Roster shots are not a time for creativity. The point of a roster shot is pretty much to get a photograph of the vehicle, just the vehicle, and nothing else but the vehicle. The most typical roster shot is the “3/4” roster shot, which is best defined as a photo showing as much of the vehicle as possible, usually from a slight angle of about 30 degrees to the side of the vehicle’s center line. Typically, the vehicle won’t be in motion, and may even be parked in a yard at the time of the photo (in which case an effort needs to be made to have as few things as possible in the photo frame aside from the vehicle itself). Sometimes these shots can be “wedge” shots taken from a kneeling position, but usually these are taken from a standing position. Roster shots also do not have to be taken from a 30 degree angle; they can also be taken from head-on, the rear, or the side of the vehicle. However, the ~30 degree angle is most common. Roster shots are a great way to document how a vehicle looks and to make sure that a photo collection has a basic photo of every vehicle type in a given fleet, if all 7000+ photos on this website looked like the one above, you probably wouldn’t be here for very long.

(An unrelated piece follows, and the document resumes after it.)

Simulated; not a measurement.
{"formula": "WMoTeSe3", "space_group": "P3m1", "property": "spin–orbit splittings at the band edges", "method": {"name": "r²SCAN with spin–orbit coupling", "program": "dft", "known_error": "In our tests on 11 semiconductors with no atom heavier than tellurium, r²SCAN's split-off energies were typically 5% under the measured ones (in Carrier and Wei, arXiv:cond-mat/0403409), while its gaps are usually too narrow, and its spin splittings have had only one test against measurement (Sakano et al., arXiv:1205.3005)."}, "notes": ["The bands, and so the gap, were made self-consistent with spin–orbit coupling, with no atom moved.", "Coordinates of k are in the reciprocal axes of the conventional cell.", "The remaining notes are on the crystal's structure and ground state.", "Without spin–orbit coupling, a narrow gap in r²SCAN+rVV10 of a compound of Sb, Te, Hg or Tl can be too wide as well as too narrow."], "structure": {"cell": {"a": 3.356, "c": 26.832}, "sites": [["W", "1a", 0, 0, 0], ["W", "1b", "1/3", "2/3", 0.2432], ["Mo", "1a", 0, 0, 0.4859], ["Mo", "1b", "1/3", "2/3", 0.7425], ["Te", "1a", 0, 0, 0.6729], ["Te", "1a", 0, 0, 0.8121], ["Se", "1a", 0, 0, 0.1819], ["Se", "1a", 0, 0, 0.3045], ["Se", "1b", "1/3", "2/3", 0.0613], ["Se", "1b", "1/3", "2/3", 0.4248], ["Se", "1b", "1/3", "2/3", 0.5471], ["Se", "1b", "1/3", "2/3", 0.9386]], "relaxed_in": "r²SCAN+rVV10", "starting_structure": "a calculated one from the Alexandria database"}, "values": {"r²SCAN_gap_without_the_coupling_eV": 0.63, "r²SCAN_gap_with_the_coupling_eV": 0.6, "valence_top_at": "near k = (0.49, 0.02, 0)", "conduction_bottom_at": "K", "valence_spin_splitting_meV": 61, "valence_spin_splitting_coefficient_α_eV_Å": 0.8, "conduction_spin_splitting_meV": 20}, "ground_state": {"method": "r²SCAN+rVV10", "program": "dft", "energy_above_hull_meV_per_atom": 26, "magnetic_order": "none"}, "notes_on_the_results": {"notes": ["Without the coupling, the conduction edge at K has three levels within 271 meV. With it, the second pair of levels there lies 237 meV higher than the first, and the third 266 meV higher. The closest fit to one threefold level has a split-off energy of 33 meV. That doesn't count as a value, since the fit misses one of the levels by 12 meV.", "Without the coupling, the valence edge isn't a threefold level that lies clear of the other bands, so it gets no split-off energy.", "Spins at the valence edge: the band's two branches lie 61 meV apart. The edge lies 0.040 Å⁻¹ from M, where time reversal makes them meet, and 13 meV higher than the band there. Near M they part by 2αk, with a linear coefficient α of 0.80 eV Å along [0 1 0] and next to nothing across it. The spins keep mostly to one axis, along [0 0 1]. Their component along it makes up 100% of their squared length, with each direction of k weighted by its splitting squared. Rashba's pattern makes up 50% of the spins' squared length, with the same weights.", "Spins at the conduction edge: the band's two branches lie 20 meV apart, with their spins along [0 0 1]. The edge is a valley away from the k-points at which time reversal makes them meet, so it has no linear coefficient."]}, "run_times": {"this_property": ["r²SCAN single point, 2 runs (12 atoms): 9 s (49 k-points) and 25 s (225 k-points) on 4 vCPUs (AMD EPYC).", "r²SCAN single point with band energies (12 atoms, 144 k-points, bands at 66 k-points): 18 s on 16 vCPUs (AMD EPYC).", "r²SCAN single point with band energies (12 atoms, 144 k-points, bands at 19 k-points): 22 s on 4 vCPUs (AMD EPYC).", "r²SCAN+SOC single point with band energies (12 atoms, 64 k-points, with a search for the band edges over many further k-points): 43 s on 16 vCPUs (AMD EPYC).", "Together these used 20 vCPU-minutes."]}}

As the name implies, an artsy shot does have a creative bent to it. Let’s look at the photo to the right as an example. Yes, it is true you can see the entire front and left side of the bus like you would in a 3/4 roster shot. But the bus is clearly moving as it is in the process of making a left turn to come closer to where I am standing. Also, Cornell University’s iconic McGraw Tower is very visible in this photo. If you’re already accustomed to associating the clock tower with Cornell and Ithaca, you can immediately place where this was taken. Using the clocktower and other Cornell landmarks to add an artistic element to the photos of Ithaca’s buses can’t really be done for a 3/4 roster shot. However, using surrounding buildings and landmarks does add a level of creativity to what is otherwise just a photo of a bus with the dual purpose of establishing where the photo was taken.
This isn’t meant to be an exhaustive list!
Lots of photos can fall between the two categories. For example, many quick shots of a bus going down the street may share the elements of a 3/4 roster shot. The photo above has many aspects of a 3/4 roster shot as described above, but I would place it in the creative and artsy category because I framed the photo to include the entire Schwartz Performing Arts Center entryway behind the bus. I expect most of the photos I share here on The Travelogue to fall in to the artsier category, though like in this last example, expect to see plenty of 3/4 roster shot elements in those photos.
One Last Note
Friends who have traveled with me occasionally comment on the very deliberate “crouch” I sometimes adopt in order to get some photos. This crouching or kneeling results in what is usually referred to as a wedge shot as a result of the angle of the subject of the photo. In addition to creating a certain perspective that I like to experiment with on occasion, it also has the benefit of lowering one’s center of gravity slightly and sometimes makes it easier to hold the camera without moving it as much, which is extremely valuable in situations where a slow shutter speed is required (i.e. dark subway stations or night shots).